Elyria about to get Stabilized.
I'm guessing most Denver residents don't even know where the Elyria neighborhood is located as they zoom over it on I-70. I probably wouldn't either were it not for the fact that my first job in Denver, back in 1972, involved going house-to-house there to distribute leaflets for the Denver Public Schools to encourage enrollment in a GED program.
Tom Anthony, President of the Elyria Neighborhood Association, recently wrote:
I was just served notice that my adjustable-rate mortgage is ratcheting up by 2 percent in February. As president of my neighborhood association, I also received notice by the city of Denver about their Neighborhood Stabilization Program dated Nov. 14, for which the comment period ends Dec. 1 - Monday.
The plan involves the city taking possession of about $6 million in foreclosed properties by purchasing foreclosed mortgages from the banking industry that investors won't buy. We believe the shortened comment period is due to the fact the banks want to unload their defaulted paper onto the taxpayers in time to make consumer loans for Christmas.
Another $10 million is being requested from the state for the purpose of purchasing and demolishing homes nobody wants, in neighborhoods nobody wants to live in. Thus, the "Neighborhood Stabilization Program" may direct up to 63 percent of its funding into purchasing and demolishing Denver homes and taking them out of the tax base.
While some Denver neighborhoods are getting Historical District status - which means it virtually takes an act of Congress to remove a house - other neighborhoods stand to be at least decimated by the Neighborhood Stabilization Program, in which an act of council can wipe out dozens if not hundreds of homes in one fell swoop. For this reason I must ask other neighborhoods to take note. Elyria Neighborhood has led the metro area in the foreclosure rate for nearly four years, ever since the Colorado Department of Transportation Web sited a proposed realignment of Interstate 70 that will put a 12-lane-wide stretch of that highway over our neighborhood.

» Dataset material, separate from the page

DFT results

r2SCAN+rVV10 gives the (10$\bar{1}$0) Sb$_{2}$SrZn$_{2}$ surface (No. 164) (top layer half a plane of Sr, then ZnSb) a surface relaxation Δz of the outer Sr atoms (relative to the slab center, outward positive) of -0.20 Å. r2SCAN gives the (0001) surface of Ti6O (P-31m) (ending in half a plane of O over 3 Ti) an isotropic surface stress f (tensile positive) of 0.7 N/m. r2SCAN predicts that the (0 1 1) CuNi$_{3}$Y$_{4}$ surface (No. 25) (top layer Y, then Ni, Ni, Y and Y) has an E$_{vac}$ − E$_{F}$ of 3.4 eV. r2SCAN+rVV10 predicts that an excess electron self-trapped as a small polaron in AlSb (remark: no self-trapped carrier was found) has a self-trapping energy of 0.00 eV. r2SCAN predicts that the (0 0 1) OSc$_{3}$Y surface (No. 14) (top layer 0.5 Y (out of YSc), then Y$_{0.5}$Sc (out of YSc), Sc$_{2}$O, Sc$_{2}$O, YSc, YSc and Sc$_{2}$O) has a surface energy σ of 1.4 J/m2. HSE06 gives the (0 0 1) Cu$_{2}$Lu$_{2}$O$_{5}$ surface (No. 33) (top layer half a plane of O, then Cu, from the bulk band edges) an ionisation energy of 7.0 eV. r2SCAN predicts that the (1 1 0) fluorite-type BaF$_{2}$ surface (top layer BaF$_{2}$, then BaF$_{2}$) has an occupied surface-state level above the bulk VBM of 0.38 eV and an isotropic surface stress f (tensile positive) of 0.2 N/m. HSE06 predicts that a randomly mixed alloy of Cd$_{x}$Zn$_{1-x}$Te (x = 0.371) (No. 216) has a theoretical band gap of 2.0 eV. r2SCAN gives the (1 1 2) Au$_{3}$Ge$_{4}$La$_{2}$Pd surface (No. 99) (top layer half a plane of Au, then PdGe) an E$_{vac}$ − E$_{F}$ of 4.1 eV. HSE06 gives a silicon vacancy defect in Li$_{2}$O$_{4}$Rb$_{2}$Si (No. 2) (remark: further charges may be stable) an E(1-/2-) - E$_{VBM}$ of 2.85 eV, an E$_{CBM}$ - E(1-/2-) of 2.88 eV, an E(2-/4-) - E$_{VBM}$ of 4.72 eV and an E$_{CBM}$ - E(2-/4-) of 1.01 eV. r2SCAN+rVV10 gives a randomly mixed alloy of Cd$_{x}$Zn$_{1-x}$Se (x = 0.629) (No. 216) a mixing enthalpy of 9.8 meV atom⁻¹, a mixing enthalpy interaction parameter of 0.084 eV per shared site, a density of 5.56 g/cm^3 and a relative volume deviation from Vegard's law of -0.3 %. HSE06 gives the (113) surface of Cu2CdSiTe2Se2 (Fmm2) (ending in Cu over Se, from the bulk band edges) a conduction band minimum below the vacuum level of 4.3 eV. r2SCAN+rVV10 with HSE06 band edges predicts that a substitutional carbon impurity at the phosphorus site in HgIn$_{4}$P$_{4}$S (No. 160) (site 3a at 0 0 0.25) has an E(0/1-) - E$_{VBM}$ of 0.04 eV and an E$_{CBM}$ - E(0/1-) of 1.13 eV. r2SCAN gives a pair made of a substitutional hafnium impurity at the aluminum site and an oxygen vacancy defect in corundum (Al$_{2}$O$_{3}$) an E$_{rel}$ (lowest found at r = 3.22 Å, q = +3, zero at the nearest pair) of -0.35 eV, an E$_{rel}$ (lowest found at r = 3.43 Å, q = +3, zero at the nearest pair) of -0.36 eV, an E$_{rel}$ (lowest found at r = 3.56 Å, q = +3, zero at the nearest pair) of -0.36 eV, an E$_{rel}$ (lowest found at r = 3.86 Å, q = +3, zero at the nearest pair) of -0.37 eV, an E$_{rel}$ (lowest found at r = 4.16 Å, q = +3, zero at the nearest pair) of -0.53 eV and an E$_{rel}$ (lowest found at r = 4.33 Å, q = +3, zero at the nearest pair) of -0.53 eV. r2SCAN gives the (0001) CInTiV surface (No. 164) (top layer V, then C) an E$_{vac}$ − E$_{F}$ of 4.7 eV. HSE06 predicts that a pair made of a beryllium vacancy defect and a beryllium vacancy defect in bromellite (BeO) (remark: v_Be–v_Be(+2) can rearrange into a lower defect; v_Be–v_Be can rearrange into a lower defect) has a spin magnetic moment in the +2 charge state of 6 μ_B.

Three years ago the average home price in was $147,000. Today it's $61,000.
Not surprisingly we are a "starter home" neighborhood and lots of people had ARMs. When you sign on the line for an ARM you know you have to keep your credit good and also invest in your home so you can get a good appraisal, or else you won't get a refinance and your interest rate will jump.
I and many of my neighbors agreed to these terms because we did intend to improve our real estate. We remodeled, improved, added on, restored, landscaped, painted, applianced and furbished. Often we used credit accounts to accomplish this. However, we did not foresee the realignment of a 12-lane interstate highway over our neighborhood.
It does little good to add a bathroom when your appraised value drops by 70 percent.
Elyria was incorporated in 1880. We don't deserve this.